(July 27) Republican U.S. Sen. Josh Hawley of Missouri threatened on Sunday never to vote for a Supreme Court nominee who has not explicitly denounced the pro-abortion 1973 ruling Roe v. Wade. This could be a very counterproductive threat, especially if he follows through.

Let’s set aside, for now, the apt contention that the judicial ethics are very dicey for any jurist to offer an explicit commentary on a case whose legal progeny continues to flood the courts year after year. Suffice it to say that official ethics rules would certainly be implicated, and litigants would have good cause to think their cases were being prejudged.

Even just as a matter of pure practicality, Hawley’s pledge is ill-advised. Yes, Hawley is right that Roe is profoundly lacking in constitutional logic, as even liberal justice Ruth Bader Ginsburg has argued (she advocates another route to making abortion a right). But he is wrong that the way to overturn that decision is to get nominees on the record saying it was wrongly decided. In reality, his approach might make it more difficult to end the Roe regime.

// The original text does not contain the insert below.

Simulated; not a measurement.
{"film": "CoSi2", "face": "CoSi₂(111)", "precursor": "Co(tmeda)Cl2", "co_reactants": ["SiCl4", "H2"], "abbreviations": {"tmeda": "tetramethylethylenediamine, C6H16N2"}, "about": "A calculated cycle of thermal atomic layer deposition (ALD), in growth on one face of the film itself, so it says nothing of nucleation on another material. Its values are calculated, and use a measurement only where they say so. The precursor and the process may never have been tried, and volatility wasn't calculated. * marks an adsorbed species, (g) a gas and (s) a solid. Formulas show which atoms are joined, and no multiple bonds.", "caveat": "In rev-vdW-DF2's tests of this slab with Cl, CO and an adatom, a finer k-mesh than the energies' moved an energy of adsorption by up to 0.02 eV (1.6%), a wider cell (where the site was the same) by 0.01 eV (1.2%), and more held layers by 0.09 eV (7.5%), where the percentages are of those energies' mean size.", "series": ["Thermal ALD on CoSi₂(111) with SiCl4 and then H2, in which the metal's precursor changes", "Thermal ALD on CoSi₂(111) from Co(tmeda)Cl2, in which the co-reactant changes", "Thermal ALD from Co(tmeda)Cl2 and SiCl4 and then H2, in which the film or its face changes"], "conditions": "Co(tmeda)Cl2 at 10 Pa for 2 s, then SiCl4 at 100 Pa for 10 s, then H2 at 100 Pa for 10 s, each followed by 5 s in vacuum.", "method": {"slab": "The slab was cut from the crystal at rev-vdW-DF2's lattice (a = 5.349 Å), and is 10.7 Å thick, with its lowest 50% of atoms held and Si outermost. In rev-vdW-DF2 it had the lowest surface energy of 18 endings of 9 low-index faces that aren't polar, each in its smallest cell, at chemical potentials midway between those of the film's equilibria with its two neighbouring solids.", "dft": "Plane-wave PAW DFT in our DFT code. Each adsorbed fragment and each step was calculated alone on a slab about 11 to 14 Å wide. Learned potentials proposed poses and paths, and rev-vdW-DF2 gave the structures and the adsorbates' harmonic vibrations. r²SCAN+rVV10, optB88-vdW and RPBE are single points on those. optB88-vdW is close kin to rev-vdW-DF2, so their agreement shows little. RPBE has no dispersion, and can leave a molecule unbound on those structures, which acts as a false barrier to its landing, so its kinetics means little for bulky precursors.", "network": "The steps were listed by rule: the loss of each ligand, the scissions of small fragments, chosen transfers of H and of ligands, and the ways to volatile products. A step outside that list may be faster. A metal complex or silane that any of our cycles doses is taken only in the pose in which it lands, even where a step makes it on the face. Some have a form that is lower by 0.2 to about 2 eV, so such a step can be far too slow. A larger ligand breaks down only by the one or two routes that a rough search with the learned potential PET-MAD found easiest, and takes H in one order. That choice matters: for one Ru precursor, adding other cycles' carbon fragments cut the growth 7 to 600 times, and the precursor's own deposition thousands of times.", "rates": "Harmonic transition-state theory, on the adsorbates' own modes less a saddle's lowest, with those under 50 cm⁻¹ raised to that, and ideal gases with their full entropy. There's no tunnelling, and equivalent paths count once. Diffusion and a molecule's landing in its adsorbed state are assumed to have no barrier. An atom joins or leaves a solid, with no barrier, as a bare adatom. On a flat face a lone one usually lies well above the solid, so the last ligand may leave more easily at a real step or island. A metal atom can also do so with one of the face's O, as at a kink, and in a further run with one halogen. Either can give etching, which may or may not be real. Where DFT's layers of a compound film's own elements, or of Al or Zn, gather into islands, atoms also pass straight between those and the solids, which can speed etching as well as growth, though a step's values are a lone adatom's. Other atoms first have to leave theirs.", "simulation": "Our own mean-field rate equations, with 15 sites a nm² and nothing fitted to measurements, ran from the clean face until the cycles repeated, or for 20 to 100 cycles. A longer run, or shorter time steps, can change an outcome, even one that isn't marked as still changing. By-products never return, one with a metal, Si or B but no C or H leaves no faster than its vapour pressure in that functional allows (where it isn't also a reactant, and the calculated solids and 100 Pa of O2 can make it up; RPBE's is often many powers of ten above the others', and can give false etching), and the face keeps its structure. In a cycle, residues stay on top and block the face, and a solid that their chemical potentials favour is only noted. The precursor was also run by itself, on the steps that all its cycles on this face share, and once more with its metal's carbides, nitrides, oxides and phosphides free to grow and one atomic layer of the film within reach. Any carbon of its own can also become graphite, with no barrier, in a third such run, and in no other. No other solid has a surface of its own, so the model can miss the growth of an oxide that ends a real window. The metal and each calculated compound of the film's two elements can grow, with no barrier to nucleation or to mixing, though a bare metal atom reaches a compound only through its pure solid, and one atomic layer of the earlier film can react in each cycle, or in the whole of a reactant's run by itself. Many windows rest on that depth: with four layers, the growth or the precursor used moved by over 10%, at the usual dose or a hundredfold one, at 59% of 1,936 points in compounds' windows in rev-vdW-DF2. Si or B that nothing takes up stays adsorbed, so its dose limits itself by assumption.", "crowding": "A fragment's binding weakens as in DFT's layers of it, or of one with the same two or more atoms other than H, and steeply beyond the densest, which a small cell can make too sharp for a large ligand. Any other, and NH3, is raised by the layer's spreading pressure times its van der Waals footprint, and if it's volatile by at most its binding. A gas with a calculated vapour pressure counts as volatile above 1e-4 Pa, a sharp switch that can itself set an onset. A metal complex's saddle is raised as its reactants are, and any other by the mean of its two sides. There are no hydrogen bonds between unlike species, so NH3 and H2O are hindered too much. In 267 of our rev-vdW-DF2 calculations of a fragment or a saddle in a layer of another, made after this rule was chosen, the mean rise was 0.60 eV, and 0.93 eV by this rule, whose mean error was 0.45 eV (68% of the rises' mean size). 67% of those layers were of O, H, NH or Cp, and 89% on pure metals. A full layer can jam, since a step's products need their whole size in it, which can give a false lack of growth. Growth can be very sensitive to those sizes: making one residue 7% smaller cut one cycle's a hundredfold, and giving fragments that differ only in H their own sizes, in place of one, moved some onsets by over 200 K, in several functionals alike. The model also assumes that H crowds only H, that bare metal atoms crowd only each other, that a co-reactant's own O, N, halogen, Si, B, Al or Zn species crowd only each other (but for O beside a halide or oxide precursor), and that all the rest crowd each other. In DFT's layers those groups do crowd each other. The assumption stands in for a real layer's defects and for reactions on top of it, so the groups' amounts can add up to more than a real face holds. One further run has a single group."}, "checks_against_measurements": ["This model missed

First, unless there is a clear majority of pro-life, anti-Roe senators in office at the time, then Hawley’s pledge to force nominees’ hands on addressing how they would rule would mean that solidly conservative jurists would have to forgo his vote. By making the abortion case explicitly, rather than just implicitly, front and center, Hawley would make it impossible for pro-choice Republicans to vote in favor of the nominee. Senators such as Maine’s Susan Collins or Arlen Specter, for example, never would have voted for Brett Kavanaugh or Samuel Alito, respectively, if either had openly blasted the decision in Roe.

In both cases, those nominees would not have been confirmed without the support of some pro-choice senators….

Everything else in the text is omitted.